The law firm of Kirby McInerney LLP announces that a class action lawsuit has been filed in the U.S. District Court for the Eastern District of New York on behalf of those who acquired Tenet Fintech Group Inc. f/k/a Peak Fintech Group Inc. (“Tenet Fintech” or the “Company”) (OTC: PKKFF, NASDAQ: TNT) securities from September 2, 2021 through October 13, 2021, inclusive (the “Class Period”). Investors have until January 18, 2022 to apply to the Court to be appointed as lead plaintiff in the lawsuit.
 
Tenet Fintech is the parent company of a group of innovative financial technology subsidiaries operating in China’s commercial lending industry. 
 
On October 4, 2021, market researcher Grizzly Research published a report alleging discrepancies in Tenet Fintech’s business practices. The report alleged, in relevant part, that: (1) Tenet Fintech’s acquisition of Heartbeat, a Chinese insurance product management and brokerage platform, was mired in suspicious dealings, in which Tenet Fintech paid a company that was not the registered owner of Heartbeat; (2) the actual registered owner of Heartbeat reported zero revenues in 2019 and 2020; and (3) Tenet Fintech’s statements regarding Heartbeat’s growth since 2020 were not substantiated by basic facts, including the fact that Heartbeat’s website did not go live until 5 days after Tenet Fintech’s acquisition.
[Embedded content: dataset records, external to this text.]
Computed properties of C10H7Cl2NO3S (P-1)

This crystal was built from C10H7Br2NO3S (P-1) by replacing Br by Cl.

Method
VASP relaxed the cell in HSE06+D3, with PBE PAW potentials (H, C, N, O, S, Cl), a 520 eV cutoff, Gaussian smearing of 0.02 eV, 25% exact exchange screened at 0.2 1/Å, and energies, forces and stresses corrected to twice the k-points along each axis by r2SCAN's change. A copy was also relaxed with r2SCAN+D3(BJ) (our DFT code).

Computing times, on virtual CPUs of a shared Intel Xeon server
Method | k-points | One run
HSE06+D3 (VASP) | 4×2×1 | not given
r2SCAN+D3(BJ) (our DFT code) | 5×3×1 | 70 s on 2 CPUs
DD-RSH-CAM (our DFT code) | 3×2×1 | 2.3 min on 2 CPUs
One run is the wall time to compute the 48-atom cell from scratch, at fixed geometry with those k-points, plus any analysis of its bands, orbitals and charges, which differs between methods. One run of DD-RSH-CAM (our DFT code) leaves out the run for its permittivity. Semilocal runs correct the energies, forces and stresses of HSE06+D3 (VASP) for a coarse k-mesh, and a single run's time leaves them out.

The formation energy's elemental references include diamond-cubic C and the S8 molecule. HSE06+D3 (VASP): In tests on layered crystals, this functional mostly had a layer's own lattice within 1%, but put the layers 2 to 3% too far apart. The HSE06+D3 k-mesh is coarse, which can put its gap about 0.05 eV off.

Properties
Method | Band gap (eV) | Formation energy (eV/atom) | Volume per atom (Å³) | Harmonic-mean electron mass (m_e)
HSE06+D3 | 3.79 | n/a | 12.42 | n/a
r2SCAN+D3(BJ) | 2.92 | −0.292 | 11.98 | 5.764

In HSE06+D3 the gap is indirect; the valence edge is mainly C p and Cl p; the conduction edge is mainly C p and O p. The hybrid DD-RSH-CAM in our DFT code disagrees on the band gap, giving 5.55 eV. The machine-learned potential SevenNet-0+D3(BJ) has no result, as it relaxes the crystal to another structure.

Structure
Triclinic, P-1 (No. 2), with a = 4.735 Å, b = 7.181 Å, c = 18.321 Å, α = 87.0°, β = 87.9°, γ = 73.5°
H 2i (0.582, 0.712, 0.0042), 2i (0.723, 0.103, 0.0268), 2i (0.719, 0.348, 0.0313), 2i (0.276, 0.622, 0.1074), 2i (0.038, 0.208, 0.9262), 2i (0.204, 0.060, 0.0912), 2i (0.498, 0.109, 0.8695)
C 2i (0.342, 0.756, 0.0022), 2i (0.200, 0.763, 0.0780), 2i (0.266, 0.920, 0.1214), 2i (0.107, 0.948, 0.1938), 2i (0.152, 0.045, 0.3212), 2i (0.272, 0.192, 0.3514), 2i (0.389, 0.287, 0.2936), 2i (0.342, 0.209, 0.2243), 2i (0.293, 0.262, 0.4181), 2i (0.500, 0.429, 0.3157)
N 2i (0.196, 0.064, 0.2437)
O 2i (0.088, 0.124, 0.7879), 2i (0.399, 0.259, 0.1631), 2i (0.045, 0.930, 0.3530)
S 2i (0.458, 0.446, 0.4088)
Cl 2i (0.175, 0.198, 0.5007), 2i (0.338, 0.424, 0.7331)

RbHg2GaTe4 (I222)

This crystal was modelled from RbHg2InTe4 (I222) by replacing In by Ga.

The geometry is from r2SCAN (VASP, 450 eV cutoff) under symmetry constraints. Single-point runs followed with G0W0@PBEsol (VASP). Values from PBEsol (GPAW) follow a separate relaxation.

Computing times, on virtual CPUs of a shared Intel Xeon server
Method | k-points | One run
r2SCAN (VASP) | 4×4×4 | not given
r2SCAN (GPAW) | 4×4×4 | 2.4 min on 6 CPUs
PBEsol (GPAW) | 4×4×4 | 1.9 min on 2 CPUs
MGGAC (VASP) | 4×4×4 | not given
rSCAN (GPAW) | 4×4×4 | 4.3 min on 2 CPUs
DSH (VASP) | 3×3×3 | not given
HSE06 (VASP) | 2×2×2 | not given
G0W0@PBEsol (VASP) | 2×2×2 | not given
evGW@r2SCAN (VASP) | 2×2×2 | not given
One run is the wall time to compute the 8-atom cell from scratch, at fixed geometry with those k-points, plus any analysis of its bands, orbitals and charges, which differs between methods. One run of DSH (VASP) leaves out the run for its permittivity. Semilocal runs correct the energies, forces and stresses of HSE06 (VASP) for a coarse k-mesh, and a single run's time leaves them out.

The G0W0@PBEsol gap is rough, as its basis and k-mesh aren't fully converged. Spin-orbit coupling is left out of the properties listed below, though the crystal holds Hg and Te.

The crystal is orthorhombic (I222). Its primitive cell in extended XYZ format, in Å:
8
Lattice="-3.626 4.4271 4.7327 3.626 -4.4271 4.7327 3.626 4.4271 -4.7327" pbc="T T T"
Rb 0 0 0
Ga 0 0 4.733
Te 1.486 1.596 3.242
Te 2.14 2.831 -1.49
Te 1.486 -1.596 6.223
Te 2.14 6.023 1.49
Hg 0 4.427 1.619
Hg 3.626 0 3.114

Property | r2SCAN | G0W0@PBEsol | PBEsol
Band gap (eV) | 1.39 | 1.90 | 0.94
Formation energy (eV/atom) | −0.520 | n/a | −0.387
Volume per atom (Å³) | 37.99 | n/a | 35.53
Bulk modulus (GPa) | 15 | n/a | 16
Harmonic-mean electron mass (m_e) | 0.227 | n/a | 0.193
Harmonic-mean hole mass (m_e) | 1.03 | n/a | 0.80

In r2SCAN the gap is indirect; the valence edge is mainly Te p. evGW@r2SCAN tends to overestimate gaps. The self-consistent evGW@r2SCAN in the program VASP gives a band gap of 2.42 eV. The machine-learned potential PET-OMAD-S+D3(BJ) disagrees on the volume per atom, giving 32.25 Å³.

At 0 K, PBEsol finds no imaginary vibration at the zone centre, though the machine-learned potential PET-OMAD-S+D3(BJ) finds it unstable against strain.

Crystal record: Ag6PNbS8 (P-4m2)

Ag6PNbS8 was derived from Ag6TaNbS8 (P-4m2; itself a constructed crystal) by replacing Ta by P.

VASP relaxed the cell in HSE06, with PBE PAW potentials (P, S, Nb_sv, Ag), a 450 eV cutoff, Gaussian smearing of 0.02 eV, 25% exact exchange screened at 0.2 1/Å, and energies, forces and stresses corrected to twice the k-points along each axis by r2SCAN's change. A copy was also relaxed with r2SCAN (VASP) and the machine-learned potential MACE-MPA-0.

Computing times, on virtual CPUs of a shared Intel Xeon server
Method | k-points | One run
HSE06 (VASP) | 2×2×3 | 11 min on 16 CPUs
r2SCAN (VASP) | 3×3×5 | 5.6 min on 2 CPUs
LAK (VASP) | 3×3×5 | 7.3 min on 2 CPUs
DD-RSH-CAM (VASP) | 2×2×3 | 8 min on 16 CPUs
MACE-MPA-0 | n/a | under 1 s on 1 CPU
One run is the wall time to compute the 16-atom cell from scratch, at fixed geometry with those k-points, plus any analysis of its bands, orbitals and charges, which differs between methods. One run of DD-RSH-CAM (VASP) leaves out the run for its permittivity. Semilocal runs correct the energies, forces and stresses of HSE06 (VASP) for a coarse k-mesh, and a single run's time leaves them out.

The formation energy's elemental references include orthorhombic P and the S8 molecule. The HSE06 k-mesh is coarse, which can put its gap about 0.05 eV off.

The crystal is tetragonal (P-4m2). Its primitive cell in fractional coordinates:
a, b, c = 8.866, 8.866, 6.279 Å; α, β, γ = 90°, 90°, 90°
S 0 0.2119 0.2828
S 0.2119 0 0.7172
S 0 0.7881 0.2828
S 0.7881 0 0.7172
S 0.5 0.3088 0.3162
S 0.3088 0.5 0.6838
S 0.5 0.6912 0.3162
S 0.6912 0.5 0.6838
Nb 0 0 0.5
Ag 0 0 0
Ag 0.5 0.5 0
Ag 0.7611 0.2389 0.5
Ag 0.2389 0.2389 0.5
Ag 0.2389 0.7611 0.5
Ag 0.7611 0.7611 0.5
P 0.5 0.5 0.5

Property | HSE06 | r2SCAN | MACE-MPA-0
Band gap (eV) | 2.54 | 1.74 | n/a
Formation energy (eV/atom) | −0.405 | −0.365 | −0.294
Volume per atom (Å³) | 30.85 | 29.93 | 31.55
Bulk modulus (GPa) | n/a | n/a | 21

In HSE06 the gap is indirect. The hybrid DD-RSH-CAM in the program VASP disagrees on the band gap, giving 3.50 eV.

At 0 K, MACE-MPA-0 finds a vibration that is very soft or unstable.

MoSeO4 (Cmmm)

MoSeO4 was built from SnTeO4 (Cmmm; itself made from SnO2 by substitution) by replacing Sn by Mo, then replacing Te by Se.

Method
We optimised the atoms and lattice with plane-wave PBEsol in VASP, keeping the symmetry. For comparison we relaxed it with the machine-learned potential PET-OMat-S.

Computing times, on virtual CPUs of a shared server
Method | k-points | One run
PBEsol (VASP) | 8×8×11 | 3.5 min on 1 CPU
PET-OMat-S | n/a | under 1 s on 1 CPU
One run is the wall time to compute the 6-atom cell from scratch, at fixed geometry with those k-points, plus any analysis of its bands, orbitals and charges, which differs between methods.

A machine-learned potential finds that this structure, once disturbed, distorts and gains at least 112 meV per atom. The density of states is a broadened average over interpolated bands, and can be 20% or more from the value at the Fermi level itself. PBEsol often misses the gap of magnetic compounds like this one. Bulk MoSeO4 was computed with parallel spins. At its relaxed geometry under PBEsol, the lower of two antiparallel starts ends about 40 meV per magnetic atom lower, so the moment, gap and stability given are not the ground state's.

Structure
{"space_group": "Cmmm (No. 65)", "abc_angstrom": [6.507, 6.548, 3.228], "angles": [90, 90, 90], "sites": [["O", "4h", 0.2033, 0, 0.5], ["O", "4i", 0, 0.3107, 0], ["Mo", "2c", 0, 0.5, 0.5], ["Se", "2a", 0, 0, 0]]}

Properties
Property | Method and value
Formation energy (eV/atom) | PBEsol gives −1.164
Spin moment per atom (μB) | PBEsol gives 0.19
Volume per atom (Å³) | PBEsol gives 11.46, PET-OMat-S gives 11.98
Bulk modulus (GPa) | PET-OMat-S gives 176
Density of states at E_F (states/eV per atom) | PBEsol gives 0.48

It has no band gap in PBEsol, and the states at the Fermi level are mainly Mo d.

Stability
At 0 K, PET-OMat-S finds it unstable, with imaginary vibration at the zone centre (down to 228i cm⁻¹).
Crystal record: HfCdGa2 (P4/mmm)

HfCdGa2 was derived from HfZnGa2 (P4/mmm) by replacing Zn by Cd.

How was it computed?
Structure relaxed by PBEsol in the program GPAW. Also run on that structure: the hybrid HSEsol (VASP). Relaxed separately: the machine-learned potential MACE-MPA-0 and r2SCAN (VASP).

Computing times, on virtual CPUs of a shared Intel Xeon server
Method | k-points | One run
PBEsol (GPAW) | 10×10×10 | 83 s on 2 CPUs
r2SCAN (VASP) | 10×10×10 | not given
MS-PBEl (VASP) | 10×10×10 | not given
HSEsol (VASP) | 8×8×8 | not given
MACE-MPA-0 | n/a | under 1 s on 1 CPU
One run is the wall time to compute the 4-atom cell from scratch, at fixed geometry with those k-points, plus any analysis of its bands, orbitals and charges, which differs between methods. HSEsol (VASP) takes its exact exchange from every second k-point along each axis.

The Fermi velocity is from interpolated bands, which at times puts it 10 to 20% too low. HSEsol tends to make a metal's bands too wide and its moments too large, so a GGA is often nearer to measurement. HSEsol is HSE06's screened hybrid on PBEsol in place of PBE. The density of states is a broadened average over interpolated bands, and can be 20% or more from the value at the Fermi level itself.

Where are the atoms?
The crystal is tetragonal, P4/mmm (No. 123), with a = 4.207 Å, c = 3.981 Å. Its sites are Cd 1c (1/2, 1/2, 0); Ga 2e (0, 1/2, 1/2); Hf 1a (0, 0, 0).

What is known of its stability?
At 0 K, PBEsol in the program VASP finds no imaginary vibration at the zone centre.

What does the calculation predict?
Property | PBEsol | HSEsol | MACE-MPA-0 | r2SCAN
Formation energy (eV/atom) | −0.325 | n/a | −0.269 | −0.277
Volume per atom (Å³) | 17.62 | n/a | 18.29 | 17.89
Bulk modulus (GPa) | 109 | n/a | 95 | 107
Density of states at E_F (states/eV per atom) | 0.32 | 0.27 | n/a | 0.31
Shear modulus (GPa) | 52 | n/a | 45 | 51
Debye temperature from elasticity (K) | 290 | n/a | 270 | 287
Highest phonon at Γ (cm⁻¹) | n/a | n/a | 166 | 194
Mean Fermi velocity (10⁵ m/s) | 7.7 | 9.2 | n/a | 7.9

It has no band gap in PBEsol. It has none in HSEsol either.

On this news, Tenet Fintech’s stock price declined by $1.31 per share, or approximately 17.5%, from $7.50 per share to close at $6.19 per share on October 4, 2021.
 
The lawsuit alleges throughout the Class Period, Defendants made false and/or misleading statements and/or failed to disclose: (1) Tenet Fintech did not own 51% of ASFC through Wuxi Aorong; (2) Tenet Fintech did not disclose its actual ownership structure of ASFC, an undisclosed and potentially problematic nominee shareholder agreement; (3) Huayan did not own the Heartbeat platform; (4) the Heartbeat platform did not exist prior to the alleged acquisition; (5) Tenet Fintech faced imminent delisting from NASDAQ due to non-compliance with known regulations; (6) the “recent disclosure guidance” was in fact published on November 23, 2020, nearly a full nine months prior to Tenet Fintech’s uplisting; (7) as such, Tenet Fintech knew or should have known that its 40-F submission was deficient; (8) Cubeler historically failed to make even minimum loan repayments to Tenet Fintech; (9) Tenet Fintech, instead of exercising its right on the assets, decided to purchase Cubeler; (10) in light of the foregoing, and in consideration of the fact that Cubeler is owned by several Tenet Fintech insiders, the Company’s acquisition of Cubeler is not based on legitimate business interests; (11) there is no evidence Huayan ever owned the Heartbeat platform or that it transferred the asset to Huike; (12) the largest ASFC shareholder had his shares frozen due to court sanctions; and (13) the creation of ASFC itself was likely a related-party transaction.